The general theme of these papers is the numerical solution of the equations of fluid mechanics in circumstances where the viscosity is small; the big problem that is looming beyond the specific applications is the problem of turbulence. It is generally understood that turbulence in fluids is dominated by the mechanics of vorticity, and many of the methods are based on vortex representations of the flow. A number of them employ random numbers in some form; the major motivation for studying random algorithms is the belief that they may lead to effective methods for sampling a turbulent flow field. The sequence of papers on vortex methods ends here with a paper that represents a possible starting point for speculations on the structure of turbulent flow. The belief that turbulence can be best understood in physical space, by considering the interactions between physical structures, rather than in wave-number space, where one considers interactions between Fourier modes, is not universally held. The reader interested in turbulence theory should find additional sources of information.
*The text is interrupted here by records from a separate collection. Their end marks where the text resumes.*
First-principles data

At the HSE06 level, Cr on Hf's site in monoclinic HfO2 in P21/c (net spin 2 μB at charge +2 and 1 μB at charge +1) (remark: the same atoms are lower as another defect; the host also self-traps holes; such barriers missed their lab check, and real ones can be far lower) shows a classical activation energy for hole capture at charge +1, from the CC diagram of 0.14 eV.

Simulation summary

According to r2SCAN+D3(BJ), monoclinic O3Sb2 (P21/c, monoclinic) (biaxial ε∥ = -3.6%, (010) plane) (remark: doubtful: it relaxed to a cell whose proportions differ from the given one's by over 8%) has a lowest optical phonon at the zone centre (negative if imaginary) of 14.67 cm⁻¹.
According to DFT (PBEsol), tetragonal AgNiPtTa (I-4m2, tetragonal) has a lowest optical phonon at the zone centre (negative if imaginary) of 112.7 cm⁻¹, a resistivity from phonons at 300 K (in the basal plane) of 43.45 μΩ cm, a resistivity from phonons at 300 K (along c) of 185.9 μΩ cm, an electron-phonon coupling constant λ of 0.621 and an electrons' mean free path at 300 K of 3.174 nm.
At the PET-MAD-S 1.6 (machine-learned potential) level, alpha-PdTi (biaxial ε∥ = +1.2%, (100) plane) shows a lowest optical phonon at the zone centre (negative if imaginary) of 77.70 cm⁻¹.
At the optB88-vdW level, hexagonal MgNiP (P-6m2, hexagonal) shows a lowest optical phonon at the zone centre (negative if imaginary) of 204.3 cm⁻¹.
At the r2SCAN meta-GGA level, orthorhombic CoZnZr (Cmcm, orthorhombic) (+0.8% [001] uniaxial strain) shows a lowest optical phonon at the zone centre (negative if imaginary) of 134.9 cm⁻¹.
According to PET-OMat-S (machine-learned potential), trigonal CdPb2S2Se (P-3m1, trigonal) has a lowest optical phonon at the zone centre (negative if imaginary) of 40.10 cm⁻¹.
According to HSEsol, rhombohedral Ca2InPd3 (R-3m, rhombohedral) has a lowest optical phonon at the zone centre (negative if imaginary) of 73.45 cm⁻¹.
According to HSE06+D3, monoclinic SSeSi (C2/m, monoclinic) (biaxial ε∥ = -3%, (001) plane) has a lowest optical phonon at the zone centre (negative if imaginary) of 51.38 cm⁻¹.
First-principles data

BiSeCl [Pnma] | r2SCAN+rVV10 shifted to the HSE06 gap | refractive index along the a axis at 589 nm 3.12 | real part of the refractive index for E ∥ b at 589 nm 3.43 | refractive index at 589 nm for light polarized along c 3.14
CsSbBrF3 [P-1, no. 2] | r2SCAN | calculated band gap 4.31 eV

{"compound": "Sn3GeO8", "space_group": "P-4m2", "system": "+2% biaxial strain in the (110) plane", "method": "r²SCAN", "mean atomic volume [Å3/atom]": 13}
Computed values

## ordered Sn0.5Si0.5C in P-4m2
SevenNet-0 (machine-learned potential) results
SiC–SnC mixing energy (F-43m endmembers as reference): 80.14 meV atom⁻¹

Calculated properties

Formula  Symmetry  Method  Remark  Result
hexagonal LiGaGe  #186  AM05  doubtful  density of states within about 0.2 eV of the Fermi level 0.074 states/eV per atom
hexagonal niobium diboride  -  r²SCAN  -  density of states within about 0.2 eV of the Fermi level 0.327 states/eV per atom; mean Fermi velocity 8.533 10⁵ m/s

According to r2SCAN+SOC, the (110) surface of tetragonal Zr$_3$In$_2$Al in P4/mmm, #123 (d$_{slab}$ = 8.7 Å) has a work function of 3.86 eV.
At the r2SCAN+SOC level, the (100) surface of Sc3SeS2 in Immm (7.4 Å film) shows a work function of 3.06 eV.
According to HSE03, the (010) surface of orthorhombic LaY$_2$RhPd$_2$Sn$_3$ in Amm2, #38 (d$_{slab}$ = 6.5 Å) has a work function of 3.22 eV.
At the GGA-PBEsol level, the (001) surface of triclinic RuP$_3$ in P$\bar{1}$, #2 (d$_{slab}$ = 18.1 Å) shows a work function of 5.13 eV.
According to GGA-PBEsol, the (110) surface of cubic ZrPd$_2$In in Fm$\bar{3}$m, #225 (d$_{slab}$ = 4.6 Å) has a work function of 4.17 eV.
According to HSE, the (100) surface of Ni7In3 in C2/m (6.5 Å film) has a work function of 4.08 eV.
According to r²SCAN, a (10$\bar{1}$0)-oriented slab of YNi$_2$Ge (~10 Å thick, indexed on the ordered crystal's axes, outermost Ni replaced by Co) (remark: doubtful) has a work function of 3.33 eV.
At the MS1 level, the (11$\bar{2}$0) surface of rhombohedral MnFe in R$\bar{3}$m, #166 (d$_{slab}$ = 6.1 Å) (remark: doubtful) shows a work function of 3.79 eV.
According to GGA-PBEsol, the (110) surface of Y3NbRu4 in P4/mmm (9.3 Å film) has a work function of 3.82 eV.
According to r²SCAN, the (10$\bar{1}$0) surface of hexagonal Ti$_3$Co$_2$Au$_3$ in P$\bar{6}$2m, #189 (d$_{slab}$ = 5.9 Å) has a work function of 4.04 eV.
At the rev-vdW-DF2 level, sulfur on the selenium site (next to 2 Ti and 1 Zr) in a sheet of HfZrTi$_2$Se$_8$ (substituted fraction x = 1/32) shows a work function of 5.51 eV.
At the GGA-PBEsol level, the (11$\bar{2}$0) surface of trigonal Fe$_5$Ge in P$\bar{3}$m1, #164 (d$_{slab}$ = 8.0 Å) shows a work function of 4.92 eV.
At the HSEsol level, the (11$\bar{2}$0) surface of hexagonal Zr$_4$C$_2$TeSe in P$\bar{6}$m2, #187 (d$_{slab}$ = 5.2 Å) shows a work function of 3.73 eV.
According to GGA-PBEsol, As substituting for Te (site 5 of 6) in a sheet of Bi2SbGaTe6 (1 in 12) (remark: doubtful) has a work function of 5.05 eV.
According to r²SCAN, the (100) surface of tetragonal gadolinium cuprate in I4/mmm, #139 (d$_{slab}$ = 5.8 Å) has a work function of 4.39 eV.
At the r²SCAN level, the (010) surface of Nb5Ge in Cmmm (13.5 Å film) shows a work function of 4.87 eV.
According to r2SCAN+SOC, the (100) surface of monoclinic Pd$_8$SbSe$_2$ in C2/m, #12 (d$_{slab}$ = 7.0 Å) has a work function of 4.72 eV.
According to LDA, the (11$\bar{2}$0) surface of trigonal PdAg$_5$Sn$_2$ in P3m1, #156 (d$_{slab}$ = 6.1 Å) has a work function of 4.42 eV.
At the HSE level, the (010) surface of orthorhombic W$_4$Mo$_4$Cr in Fmmm, #69 (d$_{slab}$ = 4.7 Å) shows a work function of 4.09 eV.
At the LDA level, the (001) surface of orthorhombic YAl in Cmcm, #63 (d$_{slab}$ = 4.4 Å) shows a work function of 3.51 eV.
At the GGA-PBEsol level, the (11$\bar{2}$0) surface of trigonal BaLaPd$_2$Ga$_2$ in P$\bar{3}$m1, #164 (d$_{slab}$ = 9.0 Å) shows a work function of 3.04 eV.
At the LDA level, the (110) surface of cubic HfRhPdSn in F$\bar{4}$3m, #216 (d$_{slab}$ = 6.9 Å) shows a work function of 4.17 eV.
At the HSE level, the (10$\bar{1}$0) surface of rhombohedral CaPd$_4$Ga$_2$Al in R$\bar{3}$m, #166 (d$_{slab}$ = 5.0 Å) shows a work function of 3.92 eV.
At the r2SCAN+rVV10 level, the (10$\bar{1}$0) surface of β-HCoO$_2$ (d$_{slab}$ = 5.8 Å) shows a work function of 5.92 eV.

The first paper in the book presents the artificial compressibility method for finding steady-state solutions of the Navier–Stokes equations for an incompressible fluid, with applications to thermal convection. Related ideas have been introduced by Temam [T1] and Yanenko. A recent application with a bibliography can be found in [R2]. The main idea is to find a compressible system that has the same steady state as the given incompressible system, but has the property that its steady state can be reached with less labor. More generally, since the limit of infinite sound speed that leads from a compressible to an incompressible flow is well behaved [K2], one can try to approximate incompressible flow by an appropriate compressible flow even far from a steady state. These ideas are closely related to the penalty method, which is more natural in the context of finite element methods [B9].
Paper 2 presents the projection method for incompressible flow. The idea is that the equation of continuity can be viewed as a constraint, and one can solve the equations step-by-step by first ignoring the constraint and then projecting the result on the space of incompressible flows. Some subtlety is required to formulate the boundary conditions for the intermediate step. This construction was partially inspired by the existence theory for the Navier–Stokes equations presented in [F1] and has by now become standard (and indeed, in [C5] I showed that any consistent and stable approximation to the Navier–Stokes equations in pressure–-velocity variables is essentially equivalent to the projection method). The correct formulation of the projection solves the problem of finding numerical boundary conditions for the pressure. Standard references in which this method is discussed include [C13], [G9], [P2], and [T1]. In the paper the projection was implemented by relaxation with a checkerboard pattern, which was a reasonable methodology for the time; however, faster Laplace solvers can be adapted for this purpose, see, e.g., [A4]. As a sidelight, I would like to mention that this paper contains a discussion of the relations between the DuFort–Frankel scheme, checkerboard relaxation and matrix condition (A). An interesting second-order variant of the projection method is presented in [B7]. Further discussion and finite element versions can be found, e.g., in [G9] and [T1].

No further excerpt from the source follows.